▶ Exercise brief
Of all the lines in the entries below, give again exactly those starting at the line containing "K2CoH7 (Cm), no" and ending at the line containing "PdGa2Te4 (I4/m), no", both ends included, and no others.

▶ Exercise data
• • • • • • •

TlLaF6 (Pmn21) | hybrid DFT (HSE06) | calculated electronic band gap: 4.98 eV
BaTiN2 (P4/nmm) | r2SCAN+rVV10 | magnetization M: 0.00 μ_B/atom
Th3P4 (I-43d) | DFT (r2SCAN) | mass per unit volume: 8.35 g cm⁻³ | E_hull (compound itself excluded from the hull): -97 meV per atom | cohesive energy: 6.11 eV atom⁻¹ [experimental value: density 8.59 g/cm³ (X-ray)]
Mn3OsO6 (P1), element: Os | PBEsol+U+V (U and V by linear response) | largest atomic magnetic moment from PBEsol+U+V: 4.06 μB
Rb2Te3 (Immm) | DFT (r2SCAN) | E_form: -0.87 eV atom⁻¹
RbCa2Ta3O10 (P4/mmm) | DFT (r2SCAN) | E_form: -3.14 eV atom⁻¹
ZrB (Pmmm) | DFT (PBE) | magnetization M: 0.00 μ_B/atom
RbLi4Ca2Sb3 (R-3m) | DFT (r2SCAN) | magnetization M: 0.00 μ_B/atom
LiYZrO4 (P2/c) | DFT (r2SCAN) | calculated electronic band gap: 5.09 eV
MgBeSe2 (I-42d) | DFT (r2SCAN) | high-frequency dielectric constant ε∞ (r2SCAN): 4.95
MgRh2Tl (I4/mmm) | DFT (r2SCAN) | E_form: -0.29 eV atom⁻¹
BaYCo4O7 (Cm) | r2SCAN+U | mean atomic volume: 13.6 A^3/atom [experimental value: BaYCo4O7 (P63mc): volume 13.54 Å³/atom (diffraction)]
CsRbAu2 (C2/c), compare: mixture | RPBE against the same mixture | ΔE_RPBE vs. competing-phase mixture: 49 meV per atom
Rb3Ag(CN)2 (P-3m1) | hybrid DFT (HSE06) | calculated smallest direct band-gap energy Eg,dir: 3.10 eV
K2CoH7 (Cm), no spin | DFT (r2SCAN) | calculated smallest direct band-gap energy Eg,dir: 2.84 eV
BeGa2O4 (Pm) | DFT (r2SCAN) | modulus of elasticity in shear: 51 GPa | modulus of elasticity in tension: 137 GPa
Na(PF6)Ar (F-43m) | DFT (PBE) | magnetization M: 0.00 μ_B/atom
PdGa2Te4 (I4/m), no spin | DFT (r2SCAN) | mean atomic volume: 30.2 A^3/atom
cotunnite-type CaH2 (Pnma) | DFT (r2SCAN) | mass per unit volume: 1.98 g cm⁻³ | E_hull (compound itself excluded from the hull): -350 meV per atom | cohesive energy: 2.92 eV atom⁻¹ [experimental value: density 1.9 g/cm³ (orthorhombic, calculated from unit cell), cohesive energy 2.75 eV per atom]
Na3BO3 (P-1) | DFT (r2SCAN) | mean atomic volume: 11.7 A^3/atom [experimental value: Na3BO3 (P21/c): volume 12.18 Å³/atom (diffraction)]
RbOH·H2O (Cmc21) | DFT (PBE) | mean atomic volume: 12.3 A^3/atom
Mg4MnO5 (I4/m), double counting: following, kelvin: 600 | PBEsol+DMFT at 600 K, paramagnetic | calculated energy gap of the paramagnetic state from dynamical mean-field theory: 4.1 eV | largest long-lived local moment along one axis in paramagnetic DMFT: 4.8 μB | highest DMFT-calculated instantaneous local moment along the quantization axis: 4.85 μB
MgSnO2(OH)2 (P21/c) | r2SCAN+rVV10 | E_form: -1.94 eV atom⁻¹
Ba2GaGeN (P21/m) | DFT (PBE) | mean atomic volume: 27.4 A^3/atom [experimental value: volume 26.90 Å³/atom (diffraction)]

• • • • • • •

▶ Written solution
K2CoH7 (Cm), no spin | DFT (r2SCAN) | calculated smallest direct band-gap energy Eg,dir: 2.84 eV
BeGa2O4 (Pm) | DFT (r2SCAN) | modulus of elasticity in shear: 51 GPa | modulus of elasticity in tension: 137 GPa
Na(PF6)Ar (F-43m) | DFT (PBE) | magnetization M: 0.00 μ_B/atom
PdGa2Te4 (I4/m), no spin | DFT (r2SCAN) | mean atomic volume: 30.2 A^3/atom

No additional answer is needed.